Implementing Remote Procedure Calls

Notes by Adrian Bozdog (3/17/1999)

Previous notes by Lili Qiu

Goals

simplify building distributed systems
balance between powerful semantics and efficiency
secure communications
similarity between semantics of RPCs and LPCs

Major issues

precise semantics
integration of remote calls into existing programming systems
binding
suitable transport protocols
data integrity and security in an open communication network

Features of Environment

Cedar distributed operating system
Most computers are Dorados
Most communication is on the lightly loaded Ethernet (< 40%)
PUP transport protocol
Absence of shared addresses

Structure

user
user-stub: place a specification of the target procedure and the arguments into packet
RPCRuntime: transmission, acknowledges,packet routing, encryption
server stub: unpack data, and invoke the corresponding procedure
server

Binding

Naming: type and instance
Alternatives for locating an exporter :
- broadcast protocol
- including in application programs the network addresses of the exporter
- Grapevine distributed database:
  - Entry
    - Group entry: {RName, list of members' RNames}
    - Individual entry: {RName,connect-site}
  - Each machine maintains all the exported interfaces of the form {interface name, dispatcher, ID}
  - ID is unique by using successive 32-bit counter initialized to the real time clock and constrained to be less than the current value of the clock.
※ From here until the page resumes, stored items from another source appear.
Calculated properties

* Ge11Si [P3m1]: PBE lattice parameter a 4.040 Å, lattice constant c 19.98 Å
* SiGe3 [P-4m2]: PET-OMat-S (machine-learned potential) bulk modulus K 64 GPa
* Ta2CAl (11-20) [R-3m, #166], film thickness 6.2 Å: PBEsol density of states within about 0.2 eV of the Fermi energy 0.524 states/eV per atom
* Ni3CoSi4 [Pm, #6], Al_Ni center (site 2 of 3), 16.7% Al-doped, at a (100) biaxial strain of +2% (ordered structure's axes): PBEsol lattice parameter a 5.149 Å, b-axis lattice constant 3.304 Å, lattice constant c 5.738 Å, average of the 10 shortest interatomic distances from the doping site 2.567 Å, change in average atomic volume 2.139 %
* CuTi [Pnma, #62]: PBE density of states within about 0.2 eV of the Fermi energy 1.278 states/eV per atom
* fcc platinum (001), film thickness 15.7 Å: PBEsol density of states within about 0.2 eV of the Fermi energy 1.827 states/eV per atom
* Al2AsP [P3m1], (11-20) surface, 7.8 Å film: rSCAN valence band maximum below the vacuum level 5.97 eV
* SnPdTh [F-43m, #216], Zr_Th center, 1 of 8 replaced: PBEsol theoretical maximum bandgap in the neighbourhood of the Fermi energy 0.284 eV, theoretical energy of the lowest unoccupied state relative to the highest occupied state 0.284 eV
* MoW2Si6 (001) [Fmmm, #69], film thickness 20.4 Å: WC electron work function 4.35 eV
* palladium diselenide (PdSe2) [Pa-3, #205], (010) face, film thickness 6.3 Å: r2SCAN EA 5.06 eV [measured: PdSe2 (Pbca): electron affinity = 4.35 eV (nanostructure, 10.5 nm thick nanosheet)]
* SiGe [Pmma], (001) surface, 5.6 Å film, hydrogen-capped: vdW-DF2 theoretical lowest direct band-gap energy E_dir 2.059 eV
* rutile GeO2 [P42/mnm], (100) surface, 11.1 Å film: RPBE (remark: doubtful: it includes the strain energy of another functional's geometry) surface energy σ 0.49 J m⁻²
* Ba3N [P63/mcm], Hf substituting for Ba, 1 in 18: vdW-DF-C09 (remark: doubtful: it includes the strain energy of another functional's geometry) substitutional energy -0.20 eV
* Mo3TiCN3 [P3m1, #156]: r2SCAN density of states within about 0.4 eV of the Fermi energy 0.359 states/eV per atom, spin polarization near the Fermi level -8.23 %, largest local magnetic moment (spin contribution) 0.394 Bohr magnetons
* rock-salt TiN [Fm-3m], (001) surface, 14.7 Å film: PBEsol average nearest-neighbour interatomic distance 2.065 Å, film thickness measured between the outermost atomic centers 12.72 Å, smallest interatomic separation 1.979 Å
* GaAlInAs3 [C222_1, #20]: PBE theoretical lowest direct band-gap energy E_dir 0.623 eV
* indium(III) phosphide (InP), thin (10-10)-oriented layer, ≈10-Å-thick layer: RPBE density of states within about 0.2 eV of the Fermi energy 0.488 states/eV per atom
* SnZn2Mg2SiO8 [Imm2, #44]: r2SCAN static εr 12.0
* Na2ClBr [R-3m], (11-20) surface, 8.0 Å film: PET-OMat-S+D3(BJ) (machine-learned potential) surface energy σ 0.44 J m⁻²
* C15 Ni2Y: PBE volume per atom 15.5 Å3/atom [measured: volume = 15.26 Å³/atom (diffraction)]
* Zr2Hf2C3N [R-3m, #166]: TPSS density of states within about 0.4 eV of the Fermi energy 0.148 states/eV per atom
* ordered Ge1.5Si1.5N4 [P-6, #174], O_N center (next to 3 Si), 1 of 16 replaced: PBE theoretical maximum bandgap in the neighbourhood of the Fermi energy 2.384 eV, theoretical energy of the lowest unoccupied state relative to the highest occupied state 0.000 eV
* monoclinic lithium sulphate (001), film thickness 7.9 Å: PBEsol surface energy σ 0.26 J m⁻²
* Pb4Tl3CsBr12 [Pm, #6]: AM05 (remark: doubtful) hole effective mass (harmonic mean over directions) 1.971 m_0
* RbCsGe2Br6 [Pm, #6], neutral V_Ge center (site 2 of 2), 30-atom simulation cell: PBEsol average outward relaxation of the first-neighbor shell around the defect -0.245 Å, max. displacement of host atoms 1.766 Å
* KNa2AsO4 [I-42m], Sn substituting for As, 1 in 4: SCAN (remark: doubtful: it includes the strain energy of another functional's geometry) substitutional energy 3.63 eV
* Al3Cu2 (0001) [P-3m1, #164], film thickness 10.0 Å: PW91 electron work function 4.25 eV
* W3GeSi5 [Fmm2], (010) surface, 20.7 Å film: PBE average nearest-neighbour interatomic distance 2.576 Å, film thickness measured between the outermost atomic centers 18.59 Å, smallest interatomic separation 2.514 Å
* B2 HfRu [Pm-3m]: LDA (remark: doubtful: it includes the strain energy of another functional's geometry) ΔEf -0.76 eV/atom [measured: formation enthalpy = -183.6 kJ/mol, or -0.9514 eV/atom (calorimetry)]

This constrains the average rate of calls < 1/sec.
  - If binding succeeds the user-stub remembers :
    - exporter network address
    - ID
    - table index of the interface
  - At each call the call packet contains :
    - ID
    - table index of the desired interface
    - entry point of the desired procedure
Effects:
- Importing an interface does not affect data structures from the exporter machine
- Binding breaks if the exporter crashes and restarts because of the use of ID
- Calls only on procedures that have been explicitly exported through RPC
- Restrict the set of users to export particular interface by using access controls that restrict updates to the database

Transport protocol

Features and Goals
- There are substantial gains available if one designes and implements a transport protocol especially for RPC
- Minimize the elapsed real-time between initiating a call and getting results
- Minimize the load imposed on a server by substantial number of users
- Minimize state information and the time to set up a connection
- Exactly once and at most once
- No timeout (Is it acceptable?)
Call features
- Call identifier {machine ID, calling process ID, monotonic sequence no}
- Calee machine maintains the sequence number of the last call invoked by each activity { machine identifier, process }
- Call packet { call identifier, data specyfing the procedure, arguments }
- Result packet { call identifier, results }
- There is no special establishment connection protocol ( receive from unknown activity creates connection implicitly)
- The server discards its state information for a connection idle for long
- To ensure unique identifier even after a crash, conversation ID based on 32-bit clock is passed as well as the call sequence number on every call. (Any better alternative?)
- Using probe packets to detect failure of communications and server process
- Require one acknowledge for each packet except the last one (Too inefficient!!! Any better solution? )
Optimizations
- maintain a stock of idle server processes to avoid process creation
- reduce the number of process switches involved in a call
- use subsequent packet to implicitly acknowledge the previous packet
- design a transport protocol that suits RPC best ( bypass software layers that correponds to the normal layers of a protocol hierarchy )

Questions

What is the difference and similarity between RPC and LPC? How transparent should RPC be?
According to Table-I, there is considerable overhead in RPC: the transmission time and the execution time of the procedure counts only 10% of the total time. Why is this situation?
What are advantages and desadvantages of using probe packets as compared to using a timeout ?
The authors investigate whether a sufficient level of performance for RPC can be achieved by a general purpose transport protocol whose implementation adopts strategies suitable for RPC as well as bulk data transfer. What do you think? What kind of transport protocol is suitable for RPC and bulk data respectively?